Task ->
For each of the following statements, answer yes or no according to the passage on Rick Owens and Arte Povera, and quote the passage's deciding words exactly. 1. The collection's pilled grey fabrics are likened to Arte Povera's fondness for insulation materials and fibreglass. 2. Jannis Kounellis' assemblages are described as polished and refined. 3. Owens' approach to form is characterized as intuitive and hand-crafted.

5. Rick Owens’ revival of the Povera spirit is surprisingly relevant
Looking more closely at the collection, Owens’ tip of the hat to Arte Povera becomes clearer. Pilled grey fabrics resemble the movement’s fondness for insulation materials and fibreglass, while the details of nylon safety buckles and metal studs that recall construction bolts point to the inside-out, industrial quality of Jannis Kounellis’ rickety assemblages. So too do the roughly hewn shapes and weathered, organic materials of Arte Povera’s best-known sculptures carry echoes of the prehistoric or the elemental – much like the intuitive, hand-crafted approach of Owens’ approach to form that has become his signature.

Dataset extract ->
Simulation summary

| Formula | Symmetry | Theory | Hole mass (along a) [m_e] |
|---|---|---|---|
| C14H17ClN2OS2 | P-1, #2 | r2SCAN+rVV10 | 5.0 |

DFT results

amorphous SiO$_2$ with 4.1 OH/nm², reaction [C5H9O2]* + MoCl5 → Cl* + [C5H9O2]MoCl4 at a full inhibitor layer of pivalic acid (bound by tBuCOOH + OH* → C5H9O2* + H2O; 2.8 per nm²), cell footprint 1.45 nm²
functional: HSE06-D3(BJ)//r2SCAN+rVV10
remark: not checked against measurements; an unconfirmed saddle; one patch of a glass that a learned potential made; the slab has a lower form
transition-state energy (relative to the separated reactants): 0.10 eV
activation barrier (from the adsorbed state): 1.07 eV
| compound | space group | case | functional | remark | result |
|---|---|---|---|---|---|
| tetragonal Y2AgGa | P4/mmm | - | DFT-PBEsol | - | mean atomic volume 22 A^3/atom |
| AlB2-type scandium diboride | - | -1.5% uniaxial strain along [1-100] | optB86b-vdW | - | softest optical mode frequency at q = 0 (negative if unstable) 419.5 1/cm |
| tetragonal SrCaSn2O6 | P4/mmm | - | SevenNet-l3i5+D3(BJ) (machine-learned potential) | without LO-TO splitting | highest Γ-point phonon frequency 787 1/cm |
| tetragonal Si2GeSn | P-4m2 | -2% uniaxial strain along [001] | GW (G₀W₀@PBE) | - | theoretical electronic band gap 0.5 eV |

Computed values

formula  space group  case  theory  result
orthorhombic In6TaVO8 (indium tantalum vanadium oxide)  Pmm2, orthorhombic  under biaxial strain of -0.8% in the (001) plane  r²SCAN  strain energy E_s 0.567 meV/atom; mean biaxial stress (tension positive) -0.527 GPa
tetragonal SrCuS2 (strontium copper sulfide)  P4/mmm, tetragonal  -  MS-B86bl  heat of formation -1.00 eV/atom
DFT results

compound & symmetry & system & functional & remark & result \\
\hline
Cr3C2 & Cmcm & W substituting for Cr (site 1 of 2), 1 in 18 & PBEsol & - & electronic density of states near the Fermi level (within about 0.4 eV) 0.741 states/eV per atom \\
Rb2K2Cd2SnSi & Amm2 & - & r2SCAN & - & mean Si–neighbor distance (2 nearest neighbors) 2.554 Å \\
Ta2WVS8 & P-6m2 & niobium replacing tantalum (Nb_Ta), site fraction 1/6 & rVV10 & - & electronic density of states near the Fermi level (within about 0.4 eV) 0.444 states/eV per atom; spin polarization P close to the Fermi level -12.24 %; highest spin magnetic moment among all atomic sites 0.866 μB \\
Pt2Ni8Ga & C2/m & - & PET-OMat-S (machine-learned potential) & - & ΔE_f -0.1 eV per atom \\
anatase HfO2 & I41/amd & (110) surface, 5.6 Å film & PET-MAD-S 1.6 (machine-learned potential) & - & γ_surf 1.7 J m-2 \\
(001) Ta2W surface & I4/mmm & thickness t = 9.8 Å & r2SCAN+SOC & - & theoretical VBM–CBM gap 0.0 eV \\
Fe3CoNi & P4mm & - & PBEsol & without LO-TO splitting & maximum zone-center phonon frequency (no LO-TO splitting) 325 cm⁻¹ \\
SiBiTe3 & R-3 & atomically thin sheet, 2L & rVV10 & - & VBM depth below vacuum 5.2 eV \\
wilkmanite (Ni3Se4) & - & (001) surface plane, thickness t = 15.8 Å & r2SCAN & - & γ_surf 0.9 J m-2 \\
Sr2Sb2Te & - & (101)-cut slab, slab thickness of about 12 Å, surface indexed in the ordered cell & PBEsol & - & electronic density of states near the Fermi level (within about 0.2 eV) 0.116 states/eV per atom \\
Hf5ZrZn2P2 & Cm & - & BLYP & doubtful: it includes the strain energy of another functional's geometry & ΔH_mix relative to Zr3ZnP (Cmcm) and Hf3ZnP (Cmcm) 1.113 meV per atom \\
Ba3FeC4 & P-1 & - & PBEsol & - & cell parameter a 3.959 Å; lattice parameter b 4.794 Å; c lattice constant 8.754 Å; volumetric mass density 5.356 g/cm3; average nearest-neighbor distance ⟨d_NN⟩ 1.960 Å; mean Fe–neighbor distance (2 nearest neighbors) 1.847 Å \\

Computed values

compound; symmetry; case; method; PBEsol mean lattice thermal conductivity κL at 600 K [W/(m K)]
NbAcO₄; No. 88; temperature: 600; Boltzmann equation in PBEsol; 1.80
thorite (thorium orthosilicate); -; -; Boltzmann equation in PBEsol; 7.13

Simulation summary

According to DFT-PBEsol, Hg₂Al in #65 has an average DOS within approximately ±0.2 eV of the Fermi level of 0.358 states/eV per atom. At the DFT-PBEsol level, ordered Sc₀.₇₅Ga₀.₂₅N in #47 (+1.6% equibiaxial strain in (010)) shows an atomic volume of 11.0 Å3/atom. Experiment gives Zn0.5Cd0.5Se (alloy, F-43m) a band gap of 2.1 eV (experimental value quoted from Adachi's 2009 compilation). According to DFT-HSE06, ordered Zn₀.₅Cd₀.₅Se in #65 has a theoretical electronic band gap of 1.90 eV. At the BEEF-vdW level, NiCu₄ in #87 shows an atomic volume of 12.0 Å3/atom. At the DFT-HSE06 level, BaAu2Sn2 in I4/mmm (on the lattice of BaAu2Ga2) (remark: without LO-TO splitting) shows a maximum zone-center phonon frequency (no LO-TO splitting) of 180 cm^-1. At the DFT-PBEsol level, Ba2AuCu in R3m (-1.2% uniaxial strain along [1-100]) shows an atomic volume of 35.9 Å3/atom. Experiment gives unstrained Mg2SiO4 (Fd-3m) a highest zone-centre phonon of 834 cm⁻¹ (Raman). According to DFT-r2SCAN, γ-dimagnesium silicate (-3.6% equibiaxial strain in (001)) (remark: without LO-TO splitting) has a maximum zone-center phonon frequency (no LO-TO splitting) of 883 cm^-1. At the DFT-HSE06 level, Pb3HgSTe3 in Pm shows a theoretical electronic band gap of 1.20 eV. According to AM05, Al5N4P in I-4m2 has an average DOS within approximately ±0.2 eV of the Fermi level of 0.072 states/eV per atom. At the optPBE-vdW level, HfTaNi4Si4 in Cmmm (at 20 GPa) shows an average DOS within approximately ±0.2 eV of the Fermi level of 0.529 states/eV per atom. According to optB88-vdW, LaTiTaO₆ in #163 (+0.5% equibiaxial strain in (0001)) has a theoretical electronic band gap of 3.53 eV. According to DFT-r2SCAN, BaSrPdAg in #38 has a min. optical phonon freq. at Γ (imag. as negative) of 61.91 cm^-1. At the MACE-MPA-0 (machine-learned potential) level, BeCu2SnTe4 in I-4 (-2.4% uniaxial strain along [100], other dimensions held) shows a total energy per atom referenced to zero strain of 3.393 meV atom⁻¹ and a uniaxial tensile stress (negative in compression) of -1.670 GPa. According to DFT-r2SCAN, Rb₂NaRhI₄Br₂ in #12 (pressure: 4 GPa) has a lattice parameter along the a axis of 12.69 angstrom, a cell length b of 7.458 angstrom, a c of 6.660 angstrom, a crystal density of 5.203 g/cm^3, a ⟨d_NN⟩ of 2.736 angstrom and a shortest Rb–neighbor distance in the first coordination shell of 3.244 angstrom. According to DFT-r2SCAN, TaTi5C3 in P31m has a crystal density of 6.338 g/cm^3, a ⟨d_NN⟩ of 2.121 angstrom, a lattice parameter along the a axis of 5.305 angstrom, a c of 4.904 angstrom and an average distance from the Ta site to its 3 nearest neighbors of 2.158 angstrom. According to optB88-vdW, BaAlGaSn₂ in #119 (remark: doubtful: it includes the strain energy of another functional's geometry) has a formation energy of -0.31 eV/atom. At the HSE06+D3(BJ) level, bismuth tellurium bromide (BiTeBr) in #11 shows an atomic volume of 33.7 Å3/atom. According to LAK, TaCu₂Al in #123 has an atomic volume of 14.6 Å3/atom. At the r2SCAN+SOC level, Mg₃Pd₄Al₂ in #164 shows a formation energy of -0.73 eV/atom. At the r2SCAN+rVV10 level, TlSrFCl₂ in #11 shows a formation energy of -2.50 eV/atom. According to GFN1-xTB (tight binding), ordered Si₀.₅Ge₀.₅ in #166 has an atomic volume of 23.0 Å3/atom. Experiment gives unstrained BaTa2O6 (orthorhombic) a band gap of 4.1 eV. At the DFT-HSE06 level, barium metatantalate (BaTa₂O₆) in #162 ((0001) in-plane biaxial strain of +1.6%, no out-of-plane cell relaxation) shows a theoretical electronic band gap of 5.67 eV. At the PET-OMat-S+D3(BJ) (machine-learned potential) level, Cu2ZnSiSSe3 in Cm (+0.8% biaxial strain in the (001) plane) shows a min. optical phonon freq. at Γ (imag. as negative) of 58.02 cm^-1. According to DFT-PBEsol, MgZn₅O₆ in #164 (under uniaxial strain of +1% in the [0001] direction, other dimensions fixed) (remark: doubtful) has a static k value of 24.5.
Calculated properties

crystal, space group, case, method, enthalpy relative to hcp [meV per atom]
nickel (Ni), #229, under an applied pressure of 4.5 GPa, SevenNet-0 (machine-learned potential), 71.19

First-principles data

compound; symmetry; lab value; functional; calculated bandgap [eV]
ordered CdS0.6Te0.4; #119; CdS0.6Te0.4 (alloy): optical gap 1.54 eV (film, direct allowed transition, Tauc plot); HSE06; 1.27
* Cu5S2Se2Te [R3m]: PET-OMat-S (machine-learned potential) formation energy -0.14 eV/atom
* Pb2HgGa2O6 [No. 166]: DFT-PBE (remark: doubtful: it includes the strain energy of another functional's geometry) formation energy -0.93 eV/atom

First-principles data

- Cu self-adatom on Cu(110): r2SCAN+rVV10 (remark: this method missed its lab check on barriers) hopping diffusion barrier in the easiest direction 0.313 eV, hopping diffusion barrier in the second easiest direction 1.347 eV, barrier for exchange with a surface atom 0.377 eV
- isolated Cu adatom on Mo(110) with 25% Au in the top layer: r2SCAN+rVV10 (remark: not checked against measurements; the added element's arrangement is assumed) hopping diffusion barrier in the easiest direction 0.567 eV, barrier for exchange with a surface atom 0.497 eV
- isolated Mo adatom on Ru(0001) with 25% Ir in the top layer: RPBE (remark: not checked against measurements; the added element's arrangement is assumed) hopping diffusion barrier in the easiest direction 0.614 eV
- isolated Cu adatom on W(110) with 25% Zr in the top layer: PBEsol (remark: not checked against measurements; the added element's arrangement is assumed) hopping diffusion barrier in the easiest direction 0.772 eV
- isolated Cu adatom on Co(0001) with 25% Cr in the top layer: r2SCAN+rVV10 (remark: not checked against measurements; the added element's arrangement is assumed) hopping diffusion barrier in the easiest direction 0.482 eV
- single ruthenium adatom on the (111) surface of TiN with a full monolayer of fluorine where the next nitrogen layer would be: rev-vdW-DF2 (remark: the same calculation in r2SCAN+rVV10 missed its lab check on barriers; an idealized termination) hopping diffusion barrier in the easiest direction 1.093 eV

Sr3YIr8 [R3m]
functional: r2SCAN
bulk modulus: 171 GPa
DFT results

With r²SCAN, we obtain for the (11-20) surface of BaIr2PdGa4 in R-3m (10.6 Å film) an E_surf of 1.09 J m-2.

With PET-MAD-S 1.6 (machine-learned potential), we obtain for the (010) face of orthorhombic SrCa2Au in Pnma, #62 (5.0 Å thick layer) an E_surf of 0.52 J m-2.

Calculations on the (110) face of tetragonal Ir4Zn5 in I4/mmm, #139 (11.2 Å thick layer) with r²SCAN yield an E_surf of 2.38 J m-2.

With PBEsol+D3, we obtain for the (010) face of monoclinic Lu2Si2O7 in P2_1/c, #14 (5.3 Å thick layer) (remark: doubtful: it includes the strain energy of another functional's geometry) an E_surf of 1.53 J m-2.

Calculations on the (010) face of orthorhombic MgZrNi2 in Amm2, #38 (5.0 Å thick layer) with PBEsol yield an E_surf of 1.82 J m-2.

Calculations on the (11-20) face of rhombohedral BaRh2In in R-3m, #166 (6.9 Å thick layer) with vdW-DF-C09 (remark: doubtful: it includes the strain energy of another functional's geometry) yield an E_surf of 1.29 J m-2.

Calculations on the (010) face of monoclinic Ca5MgS6 in C2/m, #12 (11.8 Å thick layer) with PBEsol yield an E_surf of 0.97 J m-2.

Calculations on the (110) face of tetragonal Fe4Rh5Zn in P4/mmm, #123 (8.4 Å thick layer) with HISS (remark: doubtful: it includes the strain energy of another functional's geometry) yield an E_surf of 2.14 J m-2.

Written reply ->
1. Yes: "Pilled grey fabrics resemble the movement’s fondness for insulation materials and fibreglass"
2. No: "the inside-out, industrial quality of Jannis Kounellis’ rickety assemblages"
3. Yes: "the intuitive, hand-crafted approach"